A scheduling service periodically queries the jobs table to get all tasks to run at current time.
These jobs will be then pushed to a distributed queue.
These jobs then will be consumed & processed by workers, which will update their job run status in job run history store.

The idea is that, instead of my approach of scheduling jobs on a machine, we can just poll the jobs table every minute to check all jobs that are required to run at that minute.

This is the big change! Instead of actually scheduling hardware cron jobs, we can just fetch from the job store every minute and process them.

After polling and fetching required jobs from DB, we can just publish them to the queue.

For this, the blogs have suggested using the NoSQL Cassandra DB due to it’s low latency and high read-write throughputs that fits well when we have to periodically poll on the DB.

For queueing jobs, we can use Kafka.

My Approach & Considerations

To keep our infra simple and considering limited resources, we will use:

PostgreSQL DB for storing jobs data and job run history.
Redis for queuing jobs in redis streams, managing distributed locks and storing job in sorted sets.

Since we are using PostgreSQL DB, we should consider the limitations of polling the DB every minute. Polling periodically can put heavy load on the DB and can increase the I/O ops thus affecting our single point of source for other operations.

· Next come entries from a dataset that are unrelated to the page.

O 14.66 -0.632 -0.445
O 9.928 6.283 -0.393

One interstitial Fe atom (Ag32FeGe16O48, charge +2, atomic moments summing to 4 μB), loosely relaxed in r2SCAN:
97
Lattice="9.3054 6.9873 0 9.3054 -6.9873 0 0 6.9873 -10.5697" pbc="T T T"
O 7.976 3.891 -10.372
O 7.755 11.138 -10.09
O 12.379 11.049 -10.032
O 8.062 1.012 -9.875
Ge 7.016 2.47 -9.873
Ge 11.46 2.608 -9.92
O 7.993 8.221 -9.896
O 3.413 8.34 -9.924
Ge 6.884 9.65 -9.864
O 12.764 8.154 -9.794
Ge 11.578 9.519 -9.802
Ag 1.994 6.106 -9.176
Ag 6.571 6.126 -9.243
Ag 11.222 6.142 -9.206
Ag 15.876 6.053 -9.153
O 6.234 2.606 -8.317
O 10.741 2.588 -8.318
O 10.682 9.472 -8.283
O 6.027 9.56 -8.315
Ag 4.626 4.222 -8.152
Ag 9.299 11.254 -8.103
Ag 13.933 4.249 -8.002
Ag 9.269 4.275 -8.04
Ag 4.739 7.766 -7.657
Ag 9.444 0.741 -7.633
Ag 9.358 7.727 -7.634
Ag 14.101 7.785 -7.618
O 12.608 5.937 -7.543
O 3.292 6.008 -7.471
O 7.879 5.983 -7.54
O 7.962 -1.021 -7.435
Ag 2.722 2.635 -6.595
Ag 7.474 2.609 -6.555
Ag 12.091 2.625 -6.556
Ag 7.444 9.654 -6.602
Ge 7.078 6.068 -5.96
Ge 11.75 6.057 -5.996
Ge 7.128 -0.909 -5.884
Ge 11.737 -0.878 -5.934
O 5.926 4.685 -5.919
O 10.617 4.656 -5.895
O 1.291 4.74 -5.755
O 15.318 4.659 -5.801
O 10.938 7.586 -5.784
O 6.29 0.617 -5.732
O 10.972 0.673 -5.695
O 6.285 7.607 -5.676
O 3.894 2.917 -4.857
O 8.615 2.879 -4.793
O 13.277 2.902 -4.758
O 18.053 2.922 -4.841
O 8.288 5.801 -4.664
O 12.926 5.835 -4.668
O 12.917 -1.178 -4.606
Ge 4.75 4.41 -4.589
Ge 9.429 4.406 -4.565
O 8.257 -1.156 -4.487
Ge 14.061 4.443 -4.533
Ge 9.438 -2.517 -4.411
Ag 4.991 0.985 -4.062
Ag 14.143 0.759 -4.001
Ag 9.827 7.791 -3.96
Ag 9.789 0.952 -3.946
Ag 16.409 2 -3.663
O 5.56 4.475 -3.024
O 10.247 4.502 -3.006
Ag 2.416 2.746 -2.917
Ag 7.066 2.789 -2.881
O 14.755 4.735 -2.941
O 10.209 -2.5 -2.795
Ag 11.749 2.792 -2.801
Ag 11.568 -0.692 -2.433
Ag 6.738 -0.312 -2.445
Ag 6.871 6.161 -2.381
Ag 11.619 6.234 -2.394
O 3.745 1.022 -2.239
O 8.461 1.07 -2.23
O 8.447 7.722 -2.232
O 13.012 0.98 -2.121
Ag 7.235 -2.935 -1.933
Ag 13.469 -2.56 -1.311
Ag 8.937 4.359 -1.279
Ag 13.502 4.432 -1.206
Fe 9.632 -2.611 -0.761
Ge 9.219 -6.255 -0.658
Ge 4.577 1.001 -0.686
O 10.206 -4.741 -0.625
Ge 9.172 0.911 -0.634
Ge 13.904 0.869 -0.599
O 10.448 2.163 -0.582
O 15.091 2.239 -0.592
O 5.706 2.41 -0.636
O 5.374 -0.528 -0.384
O 10.169 6.294 -0.369
O 9.781 -0.718 -0.316
O 14.663 -0.68 -0.348
O 11.72 -2.772 -0.043

One interstitial Fe atom (Ag32FeGe16O48, charge +4, atomic moments summing to 2 μB), loosely relaxed in r2SCAN:
97
Lattice="9.3054 6.9873 0 9.3054 -6.9873 0 0 6.9873 -10.5697" pbc="T T T"
O 7.891 4.001 -10.398
O 11.771 4.16 -10.317
O 12.348 11.109 -10.155
O 7.733 11.148 -10.102
Ge 6.943 2.555 -9.963
O 7.969 1.078 -9.925
O 3.437 8.226 -9.897
O 7.973 8.222 -9.92
O 12.747 8.194 -9.883
Ge 6.861 9.648 -9.876
Ge 11.571 9.57 -9.867
Ge 11.501 2.485 -9.769
Ag 6.61 6.112 -9.27
Ag 1.947 6.063 -9.249
Ag 15.827 6.081 -9.23
Ag 11.299 6.29 -9.071
O 6.171 2.65 -8.383
O 10.72 9.483 -8.318
O 6 9.576 -8.328
O 10.79 2.434 -8.16
Ag 4.627 4.266 -8.174
Ag 9.209 11.22 -8.178
Ag 13.917 4.262 -7.974
Ag 9.391 4.289 -7.917
Ag 9.405 0.692 -7.669
Ag 4.781 7.729 -7.664
Ag 14.132 7.835 -7.66
O 3.3 6.003 -7.573
Ag 9.358 7.773 -7.586
O 7.915 5.984 -7.531
O 17.185 6.031 -7.535
O 12.702 6.005 -7.419
Ag 2.744 2.61 -6.636
Ag 7.457 2.63 -6.611
Ag 7.35 9.607 -6.603
Ag 12.142 2.579 -6.449
Ge 11.751 -0.926 -6.025
O 1.296 4.667 -6.039
Ge 7.097 6.053 -5.957
Ge 7.105 -0.867 -5.942
O 5.973 4.644 -5.906
Ge 11.831 6.089 -5.873
O 10.69 4.688 -5.836
O 15.285 4.716 -5.842
O 10.976 0.613 -5.72
O 6.317 0.679 -5.693
O 6.259 7.573 -5.693
O 11.013 7.626 -5.683
O 17.938 2.839 -4.9
O 3.917 2.863 -4.909
O 8.651 2.863 -4.85
Ge 9.45 -2.609 -4.691
O 8.334 -1.182 -4.661
O 13.329 2.901 -4.696
O 3.595 5.74 -4.682
Ge 4.762 4.365 -4.607
Ge 9.449 4.394 -4.557
O 8.309 5.794 -4.649
Ge 14.148 4.434 -4.478
O 12.981 5.818 -4.514
Ag 14.19 0.698 -4.031
Ag 9.752 0.897 -3.989
Ag 4.976 0.997 -4.045
Ag 9.764 7.829 -3.961
Ag 16.202 2.302 -3.306
O 10.239 -2.541 -3.1
O 5.529 4.44 -3.014
O 10.245 4.458 -2.98
O 15.04 4.53 -2.95
Ag 7.076 2.777 -2.886
Ag 2.36 2.75 -2.833
Ag 11.743 2.755 -2.821
Ag 11.512 -0.779 -2.501
Ag 6.707 -0.379 -2.481
Ag 6.872 6.16 -2.433
Ag 11.594 6.224 -2.358
O 17.701 0.846 -2.259
O 12.976 0.911 -2.213
O 8.441 1.009 -2.245
O 3.709 1.062 -2.239
Ag 8.124 -2.631 -2.1
Ag 8.913 4.368 -1.288
Ag 13.632 4.381 -1.271
Ag 13.421 -2.565 -1.248
Ge 9.164 -6.178 -0.672
Ge 13.875 0.878 -0.686
Ge 4.581 0.983 -0.702
O 15.049 2.264 -0.703
Ge 9.174 0.927 -0.644
O 10.401 2.228 -0.622
O 5.67 2.422 -0.636
O 10.194 -4.695 -0.466
O 14.651 -0.668 -0.426
O 5.398 -0.541 -0.437
O 10.091 6.339 -0.42
O 9.908 -0.644 -0.265
Fe 9.78 -2.548 -0.094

To reduce load on DB, we can process jobs in batches. In this implementation, we will query the DB every 10 minutes to load all of the jobs for next 10 minutes temporarily. After 10 minutes, they will be removed from this temporary storage.

Now next question is where should we store the next 10 minute jobs efficiently?

Answer is Redis’s sorted sets!

`Redis ZSET`

First i had considered Redis lists, but going through the list for specific timestamp can take O(N) time. Which can be huge, considering a large number of jobs for a minute(e.g thousands of jobs per minute at spike).

Using Redis sorted set brings the advantage of scores! In sorted sets, the values are by default ordered based on scores. So we can use the timestamps as scores and this can bring faster access to the jobs when we try to fetch for specific timestamp.

For reading, it will take O(log N + M), where N is the total number of elements in set and M is the total elements returned. So internally, Redis first searches for the first element which satisfies range condition i.e >=min which takes O(log N) time like binary search. And once the node position is found, it takes O(M) time to linearly go through the M items and return them until the range is <= max.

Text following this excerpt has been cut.